The "tightness" of a sub is often discussed, but does it ever get measured?
It seems like it would be easy enough to send a rim tap (or for the sake of standardization a specific signal such as a square wave) and see what the response at a microphone looks like. I'm sure the best would look rather poor (compared to an amp's performance), but relative differences would be good to see.
Would this work?
Is it already being done, and I just don't recognize it (Ilkka has a few graphs I don't follow)?
TIA
Kurt
You are clinging to the myth of "fast bass". There is no such thing. To produce a spike you need a wide band frequency response. A sub only covers very low frequencies and does not have the frequency response to produce a fast upright spike.

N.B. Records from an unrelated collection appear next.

Simulation summary

formula & space group & system & functional & result & experimental value \\
\hline
monoclinic Ca2Ti2MnO8 & C2/m & neutral fluorine interstitial (F_i), 26 atoms/cell & r2SCAN meta-GGA & net spin magnetization integrated over the cell 5 μ_B; largest local magnetic moment (spin contribution) 2.324 μ_B & - \\
orthorhombic ZrTiO4 (100) & Pmn21 & slab thickness = 3.9 Å & rigid-ion Morse (force field) & surface energy per unit area 0.83 J/m² & - \\
M'-YTaO4 (010) & - & slab thickness = 5.4 Å & DFT (PBEsol) & electron affinity (EA) 3.01 eV & - \\
rhombohedral SrCaCl4 & R-3m & - & MACE-MPA-0 (machine-learned potential) & c44 21.14 GPa & - \\
tetragonal BiOBr & - & atomically thin sheet, 1-layer-thick film & rVV10 & calculated band gap 2.31 eV & bulk BiOBr (P4/nmm): band gap = 2.6 eV (approximate value) \\
trigonal Sn2SSe3 & P3m1 & nitrogen atom occupying a sulfur lattice site (NS), 1 in every 4 substituted & PBE+D3(BJ) & calculated maximum gap around the Fermi energy 0.307 eV; calculated occupied-unoccupied gap 0.000 eV & - \\
cubic In3GaN4 & P-43m & hafnium atom occupying an indium lattice site (HfIn), 1 in every 12 substituted & PET-MAD-S 1.6 (machine-learned potential) & energy of substitution -3.80 eV & - \\
rhombohedral Sc2SeTe2 & R-3m & atomically thin sheet, 2L & PBE+D3(BJ) & workfunction 5.09 eV & - \\
monoclinic AlNbO4 (100) & - & slab thickness = 17.4 Å & MACE-MPA-0 (machine-learned potential) & surface energy per unit area 1.43 J/m² & - \\
BN & - & sulfur atom occupying a nitrogen lattice site (SN) in a sheet, 1 in every 16 substituted & DFT (PBEsol) & net spin magnetization integrated over the cell 1 μ_B; largest local magnetic moment (spin contribution) 0.044 μ_B & - \\
trigonal GaBBi2 & P3m1 & neutral native gallium interstitial (Ga_i), 36 atoms/cell & DFT (PBEsol) & electronic DOS in a window of about ±0.4 eV centered on the Fermi energy 0.287 states/eV per atom & - \\
orthorhombic NiGe & Pnma & (001) surface, 11.5 Å film & BLYP & electronic DOS in a window of about ±0.2 eV centered on the Fermi energy 0.475 states/eV per atom & - \\
K2MgCrF6 & I4/mmm & - & PET-OMat-S (machine-learned potential) & Debye characteristic temperature from elastic data 440.1 K & - \\
rhombohedral GaAlPSb & R3m & - & PET-OMAD-S (machine-learned potential) & average volume per atom 24.2 Å^3/atom & - \\
C40 NbSi2 (0001) & - & slab thickness = 8.8 Å & DFT (PBE) & workfunction 3.97 eV & NbSi2 (P6222): work function = 4.2 eV \\
spherocobaltite (CoCO3) & - & neutral carbon-site vacancy (VC), 40 atoms/cell & DFT (PBE) & mean outward displacement of first-shell atoms from the defect site 0.342 Å; largest atomic shift in the host crystal 0.355 Å & - \\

S substituting for N (site 2 of 2) in Ta2WCN2 [P1] (1 in 12) was studied in r²SCAN, where its substitution energy equals 3.4 eV.
a La5P4Sb(100) slab [C2/m] (12.4 Å film) was studied in PBEsol, where its calculated band gap equals 0.0 eV.
Cu3ZnAl2 [Imma] was studied in PBEsol, where its volume equals 13 Å³/atom.
Within r²SCAN+SOC, a HfTi3P2(100) slab [I4mm] (3.6 Å film) (remark: doubtful: it includes the strain energy of another functional's geometry) is found to have a surface energy of 2.1 J/m2.
Within HSE06, a neutral In vacancy defect (site 1 of 2) in Y2In3Al3N8 [P-4] (32-atom cell, from the pure elements) (remark: doubtful: it includes the strain energy of another functional's geometry) is found to have a defect formation energy of 4.6 eV.
Within MACE-MPA-0 (machine-learned potential), a ZrAg4(110) slab [I4/m] (13.9 Å film) is found to have a surface energy of 1.0 J/m2.
a Hf5MoRu4(101) slab [P4/mmm] (6.3 Å film) was studied in HSE06 (remark: doubtful: it includes the strain energy of another functional's geometry), where its surface energy equals 2.9 J/m2.
Within PBEsol, a Hg-on-Al substitution (site 4 of 4) in Ag3Al4 [R3m] (1 in 16) is found to have a density of states within about 0.4 eV of the Fermi level of 0.276 states/eV per atom.
RbKCdO2 [I4mm] was studied in SevenNet-l3i5 (machine-learned potential) (remark: without LO-TO splitting), where its top optical phonon equals 603 cm-1.
Within PET-MAD-S 1.6 (machine-learned potential), a Cd-on-Ga substitution (12-fold site) in YCu4Ga6 [P-6m2] (1 in 18) is found to have a substitution energy of 0.4 eV.
Within r²SCAN, a Tl-on-Al substitution in FePd6Al [P4/mmm] (1 in 4) is found to have a density of states within about 0.4 eV of the Fermi level of 0.687 states/eV per atom, a spin polarisation near the Fermi level of -18.33 %, a net spin moment of the cell of 18.43 μB and a largest spin moment on one atom of 3.592 μB.
Within LDA, a Li2TlCl3(010) slab [Immm] (12.8 Å film) is found to have an electron affinity of 3.3 eV.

compound	space group	functional	theoretical excess of the least direct gap over the band gap, by the optimally tuned hybrid [eV]
In₂N₄W	Fd-3m	an optimally tuned hybrid (PBE-based, with a spin-orbit correction)	0.59
Ag₂SiTe₄Zn	I-4	an optimally tuned hybrid (PBE-based, with a spin-orbit correction)	0.00
Cu₃LiRe₆S₈Te₃	R-3c	an optimally tuned hybrid (PBE-based, with a spin-orbit correction)	0.02
CaF₃In	R3m	an optimally tuned hybrid (PBE-based, with a spin-orbit correction)	0.49
Zn7O6S	P63	an optimally tuned hybrid (PBE-based, with a spin-orbit correction)	0.00
CsF₂NbO₂	Pc	an optimally tuned hybrid (PBE-based, with a spin-orbit correction)	0.16
BeGeP₂	I-42d	an optimally tuned hybrid (PBE-based, with a spin-orbit correction)	0.33
RbLaIn4I8	I-4	an optimally tuned hybrid (PBE-based, with a spin-orbit correction)	0.20
dolomite-type B₂BaO₆Ti	R-3	an optimally tuned hybrid (PBE-based, with a spin-orbit correction)	0.00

DFT results

Q: What does r2SCAN on r2SCAN+rVV10 geometries give for a Ru atom (bonded to 10 C) of intact adsorbed (benzene)(1,3-cyclohexadiene)ruthenium on Ru(0001) with a quarter monolayer of atomic oxygen adsorbed at hcp hollows in a (2×2) arrangement (θ = 0.99 nm⁻²)?
A: The ground-state Bader charge of Ru is 0.63 e, the q_Bader(Ru) with the core hole (hole charge included) is 0.31 e and the extra electrons in the adsorbate's Bader volumes with the core hole relative to the ground state (overestimate of charge transfer) is 0.53.

Task: estimate the r2SCAN on r2SCAN+rVV10 geometries result for a surface Ru atom (bonded to 6 Al and 4 Ru, and to C and S of the adsorbate; 0.2 Å above the adsorbate-free surface's top heavy atom) beside reacted thiophene (rearranged) on pristine RuAl (110) facet (θ = 1.00 nm⁻²) (remark: other products may be lower).
Answer: ground-state Bader charge of Ru -0.92 e and q_Bader(Ru) with the core hole (hole charge included) -0.93 e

First-principles data

## CoFeF5 [Immm]
r2SCAN+U results
mean Co Bader volume: 10.5 Å^3
mean Fe Bader volume: 7.0 Å^3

You can measure what you want and it is frequently done. The number is Qts.
This reflects the quality of the resonance, or broadness of the resonant peak.
Below a Qts of 0.5 the bass will seem to stop before it gets going and seem unnatural. Above 1.0 it will be definitely boomy. Popular wisdom says 0.7 for Qts is about right, personally I think it is too high. I like it around 0.5.

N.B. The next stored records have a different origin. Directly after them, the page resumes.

With rev-vdW-DF2, we obtain for ZrPdAl (P63/mmc) an enthalpy of formation of -0.68 eV atom⁻¹.

Calculations on Ti₄CuAgAl₆ (C2/m) with r²SCAN yield a cell parameter a of 7.826 angstrom, a unit-cell parameter b of 7.791 angstrom, a lattice parameter c of 6.427 angstrom, a D_calc of 4.669 g/cm3, a nearest-neighbor distance averaged over all atoms of 2.742 angstrom and a conventional unit-cell parameter β of 107.7 degrees.

Calculations on O1-NiO2 (P-3m1) with HSE06+D3 yield a lowest zone-center optical phonon frequency (negative if imaginary) of 575.7 1/cm.

Calculations on K₂Li₂ZrTe₄ (C222) with PET-OMat-S+D3(BJ) (machine-learned potential) yield a lowest zone-center optical phonon frequency (negative if imaginary) of 31.15 1/cm.

Calculations on ordered Ba₀.₅Sr₀.₅HfO₃ (R3) with MS0 yield an enthalpy of formation of -3.50 eV atom⁻¹.

With HSE06, we obtain for AgCuZnSiSe₄ (I-4) (-1% biaxial strain in the (100) plane) a lattice parameter c of 11.58 angstrom, a D_calc of 5.296 g/cm3, a nearest-neighbor distance averaged over all atoms of 2.378 angstrom, a shortest Si–neighbor distance in the first coordination shell of 2.295 angstrom, a maximum first-shell bond length around silicon of 2.296 angstrom and a perpendicular strain ε_⊥ along the (100) normal of 1.218 %.

Calculations on RuPdP (F-43m) with HSEsol yield a calculated E_g of 0.00 eV.

With r²SCAN, we obtain for ScCu₃Al₂O₆ (P-3m1) a m_e* of 0.67 m₀.

Calculations on NiIrCo₂ (F222) with r²SCAN yield a V/N of 11.8 A^3/atom.

With HSE06+D3(BJ), we obtain for RbTaOBr₄ (C2) an arithmetic mean of the Voigt and Reuss shear moduli of 15.29 GPa, an aggregate Young's modulus Y (VRH) of 36.83 GPa and a Poisson's ratio (Hill) of 0.205.

With r²SCAN, we obtain for SrLiBi (P-6m2) (remark: without LO-TO splitting) a maximum zone-center phonon frequency (no LO-TO splitting) of 362 1/cm.

With HSE06, we obtain for BaMn₂Sb₂ (I4/mmm) (+3% uniaxial strain along [100]) (remark: not the ground state; doubtful) a strain energy E_s of 6.031 meV atom⁻¹ and a uniaxial stress (tension positive) of 2.158 GPa.

With r²SCAN, we obtain for W₂Nb (Cmcm) (+2.4% biaxial strain in the (100) plane, other dimensions held) a lowest zone-center optical phonon frequency (negative if imaginary) of 116.5 1/cm.

Calculations on Sc₂TiN₂ (Immm) with PBEsol yield a V/N of 12.7 A^3/atom.

Calculations on NbCoIrSi2 (I-4m2) with HSE12 (remark: doubtful: the cells may be in different spin or electronic states, so their differences needn't come from the stated change; without LO-TO splitting) yield a maximum zone-center phonon frequency (no LO-TO splitting) of 590 1/cm.

Calculations on Zr2PdAl3 (R-3m) with HSE06 yield a B_0 of 134 GPa.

Li2BiSbS4 (R-3m, no. 166); r²SCAN+rVV10; calculated energy gap 1.3 eV
VTe4 (P4/mcc, no. 124); HSE06; calculated energy gap 0.2 eV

Calculated properties

formula, symmetry, theory, result
CaHf15O31, P1, DFT (r2SCAN), NN Hf–O separation 1.97 Å; NN Ca–O separation 2.20 Å
NaHgAuS2, Pccm, r²SCAN+rVV10, NN Au–S separation 2.31 Å; NN Hg–S separation 2.61 Å; NN Na–S separation 2.84 Å
monoclinic Ni6Ir2Si, "C2/m, No. 12", DFT (r2SCAN), NN Ir–Si separation 2.45 Å; smallest nickel–nickel separation d_min 2.45 Å
cubic MnCo3, "Fm-3m, No. 225", DFT (r2SCAN), smallest cobalt–cobalt separation d_min 2.46 Å; NN Mn–Co separation 2.46 Å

First-principles data

Formula; System; Functional; Remark; Vacuum-level shift ΔE_vac from the unmodified surface, with the slab-interior potential as reference [eV]
rearranged bare β-Ga2O3(010) after HCl adsorption to a coverage of 7.3 nm⁻²; 1.37 nm² cell; HSE06//r2SCAN+rVV10; a rebuilt layer, which a real surface needn't reach; 0.17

Now you won't get that from a ported or PR sub, unless you use a second order coupled cavity sub, where Qts can be tightly controlled. That is why I favor TL speakers, even though they take up a lot of real estate. You can do it with a sealed sub, but you have to use brute force to get bass extension, which means an expensive driver with huge xmax, so you can equalize to get bass extension, as F3 is so high without it. To drive it you need a mega amp.
The TL on the other hand can easily achieve low bass extension, at good efficiency without pushing things to the limit. The driver gets support from the pipe over about 1.5 octaves to support the direct radiation from the speaker. At the same time you get a natural deep bass that is light on its feet.
Part of the reason for this is that a loudspeaker cone is a very poor coupler to the room. A ported Qb4 solves this, as the port couples well, but the reproduction is prone to be resonant with highish Qts. A pipe couples very well to the space and a horn best of all, with the highest efficiency.